Typically most of nuclear power plants operates multi-stage condensing steam turbines. In these turbines the high-pressure stage receives steam (this steam is nearly saturated steam – x = 0.995 – point C at the figure; 6 MPa; 275.6°C) from a steam generator and exhaust it to moisture separator-reheater (point D). The steam must be reheated in order to avoid damages that could be caused to blades of steam turbine by low quality steam. The reheater heats the steam (point D) and then the steam is directed to the low-pressure stage of steam turbine, where expands (point E to F). The exhausted steam then condenses in the condenser and it is at a pressure well below atmospheric (absolute pressure of 0.008 MPa), and is in a partially condensed state (point F), typically of a quality near 90%.
In this case, steam generators, steam turbine, condensers and feedwater pumps constitute a heat engine, that is subject to the efficiency limitations imposed by the second law of thermodynamics. In ideal case (no friction, reversible processes, perfect design), this heat engine would have a Carnot efficiency of
= 1 – Tcold/Thot = 1 – 315/549 = 42.6%
where the temperature of the hot reservoir is 275.6°C (548.7K), the temperature of the cold reservoir is 41.5°C (314.7K). But the nuclear power plant is the real heat engine, in which thermodynamic processes are somehow irreversible. They are not done infinitely slowly. In real devices (such as turbines, pumps, and compressors) a mechanical friction and heat losses cause further efficiency losses.
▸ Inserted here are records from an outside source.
Relaxed structures: Sc2Co3Al

One point defect at a time was put into Sc2Co3Al: Al vacancy; Co-on-Al antisite; B interstitial. The perfect cell has 24 atoms. Its lattice was held, and the atoms relaxed.

A neutral Al vacancy in Sc2Co3Al (R-3m), 24-atom cell, spin-polarized, relaxed in r2SCAN:
{"group": "R-3m", "cell": {"a": 10.072, "c": 11.438}, "sites": [["Al", "9e", 0, 0.5, 0], ["Co", "18g", 0, 0.2529, 0.5], ["Co", "18h", 0.0795, 0.159, 0.1618], ["Sc", "6c", 0, 0, 0.3761], ["Sc", "18h", 0.0023, 0.5011, 0.625]]}

A neutral Al vacancy in Sc2Co3Al (R-3m), 24-atom cell, spin-polarized, relaxed in PBEsol:
{"group": "R-3m", "cell": {"a": 10.0, "c": 11.407}, "sites": [["Al", "9e", 0, 0.5, 0], ["Co", "18g", 0, 0.2514, 0.5], ["Co", "18h", 0.0791, 0.1582, 0.1652], ["Sc", "6c", 0, 0, 0.3751], ["Sc", "18h", 0.0048, 0.5024, 0.6256]]}

A neutral Co-on-Al antisite in Sc2Co3Al (R-3m), 24-atom cell, spin-polarized, relaxed in r2SCAN:
{"group": "R-3m", "cell": {"a": 10.072, "c": 11.438}, "sites": [["Al", "9e", 0, 0.5, 0], ["Co", "3a", 0, 0, 0], ["Co", "18g", 0, 0.2504, 0.5], ["Co", "18h", 0.0826, 0.1653, 0.1635], ["Sc", "6c", 0, 0, 0.3731], ["Sc", "18h", 0.0051, 0.5025, 0.6249]]}

A neutral Co-on-Al antisite in Sc2Co3Al (R-3m), 24-atom cell, spin-polarized, relaxed in PBEsol:
{"group": "R-3m", "cell": {"a": 10.0, "c": 11.407}, "sites": [["Al", "9e", 0, 0.5, 0], ["Co", "3a", 0, 0, 0], ["Co", "18g", 0, 0.2496, 0.5], ["Co", "18h", 0.0816, 0.1632, 0.1643], ["Sc", "6c", 0, 0, 0.3734], ["Sc", "18h", 0.006, 0.503, 0.6256]]}

A neutral B interstitial in Sc2Co3Al (R-3m), 24-atom cell, relaxed in r2SCAN:
{"group": "R3m", "cell": {"a": 10.072, "c": 11.438}, "sites": [["Al", "3a", 0, 0, 0.0015], ["Al", "9b", 0.1681, 0.3363, 0.331], ["B", "3a", 0, 0, 0.7666], ["Co", "9b", 0.0869, 0.1739, 0.1611], ["Co", "9b", 0.1837, 0.0919, 0.8466], ["Co", "18c", 0.0796, 0.412, 0.1626], ["Sc", "3a", 0, 0, 0.3362], ["Sc", "3a", 0, 0, 0.5672], ["Sc", "9b", 0.0027, 0.5013, 0.629], ["Sc", "9b", 0.0131, 0.5065, 0.3783]]}

A neutral B interstitial in Sc2Co3Al (R-3m), 24-atom cell, relaxed in PBEsol:
{"group": "R3m", "cell": {"a": 10.0, "c": 11.407}, "sites": [["Al", "3a", 0, 0, 0.0027], ["Al", "9b", 0.169, 0.338, 0.3313], ["B", "3a", 0, 0, 0.7627], ["Co", "9b", 0.0868, 0.1736, 0.162], ["Co", "9b", 0.183, 0.0915, 0.8478], ["Co", "18c", 0.0795, 0.4118, 0.1623], ["Sc", "3a", 0, 0, 0.3374], ["Sc", "3a", 0, 0, 0.5654], ["Sc", "9b", 0.0027, 0.5014, 0.6281], ["Sc", "9b", 0.0138, 0.5069, 0.3786]]}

Therefore nuclear power plants usually have efficiency about 33%. In modern nuclear power plants the overall thermodynamic efficiency is about one-third (33%), so 3000 MWth of thermal power from the fission reaction is needed to generate 1000 MWe of electrical power.
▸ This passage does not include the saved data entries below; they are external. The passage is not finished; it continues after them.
Relaxed structures: P-3m1 SrZn2As2(0001) on Fm-3m Xe(111)

1 cell of SrZn2As2(0001) on 1 of Xe(111), with [2-1-10] along [10-1]; the film is strained by +3.0% and +3.0% in the plane and −1.8% along its normal. The learned potential PET-MAD placed the film on the substrate, for up to three pairs of terminations. DFT then relaxed up to 6 Å on each side of the interface, with the rest of the substrate held and the rest of the film rigid, and the same atoms of each slab alone.

The interface (8 As, 4 Sr, 6 Xe and 8 Zn atoms), relaxed in r2SCAN+rVV10:
26
Lattice="4.3282 0 0 -2.1641 3.7483 0 0 0 61.44" pbc="T T F"
Xe 2.156 1.24 6.905
Xe -0.012 2.498 10.518
Xe 0 0 14.128
Xe 2.164 1.249 17.662
Xe 0.016 2.545 21.246
Xe 0.025 0.055 24.851
Zn 0.044 2.609 28.433
As 2.207 1.361 28.738
Sr 0.045 0.11 30.801
As 0.048 2.61 32.724
Zn 2.215 1.361 33.416
Zn 0.052 2.611 35.284
As 2.215 1.361 35.978
Sr 0.051 0.112 37.91
As 0.051 2.611 39.842
Zn 2.215 1.361 40.536
Zn 0.052 2.611 42.404
As 2.215 1.361 43.097
Sr 0.051 0.112 45.029
As 0.051 2.611 46.962
Zn 2.215 1.361 47.655
Zn 0.052 2.611 49.523
As 2.215 1.361 50.217
Sr 0.052 0.117 52.151
As 0.048 2.611 54.212
Zn 2.215 1.362 54.535

The strained slab of P-3m1 SrZn2As2(0001) alone (8 As, 4 Sr and 8 Zn atoms), relaxed in r2SCAN+rVV10:
20
Lattice="4.3282 0 0 -2.1641 3.7483 0 0 0 40.32" pbc="T T F"
Zn 0.047 2.611 7.098
As 2.21 1.362 7.419
Sr 0.046 0.112 9.482
As 0.048 2.611 11.417
Zn 2.215 1.361 12.103
Zn 0.052 2.611 13.971
As 2.215 1.361 14.665
Sr 0.051 0.112 16.596
As 0.051 2.611 18.529
Zn 2.215 1.361 19.222
Zn 0.052 2.611 21.09
As 2.215 1.361 21.784
Sr 0.051 0.112 23.716
As 0.051 2.611 25.648
Zn 2.215 1.361 26.342
Zn 0.052 2.611 28.21
As 2.215 1.361 28.904
Sr 0.052 0.117 30.837
As 0.048 2.611 32.899
Zn 2.215 1.362 33.222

According to the Carnot’s principle higher efficiencies can be attained by increasing the temperature of the steam. But this requires an increase in pressures inside boilers or steam generators. However, metallurgical considerations place an upper limits on such pressures. From this point of view, supercritical water reactors are considered a promising advancement for nuclear power plants because of its high thermal efficiency (~45 % vs. ~33 % for current LWRs). SCWRs are operated at supercritical pressure (i.e. greater than 22.1 MPa).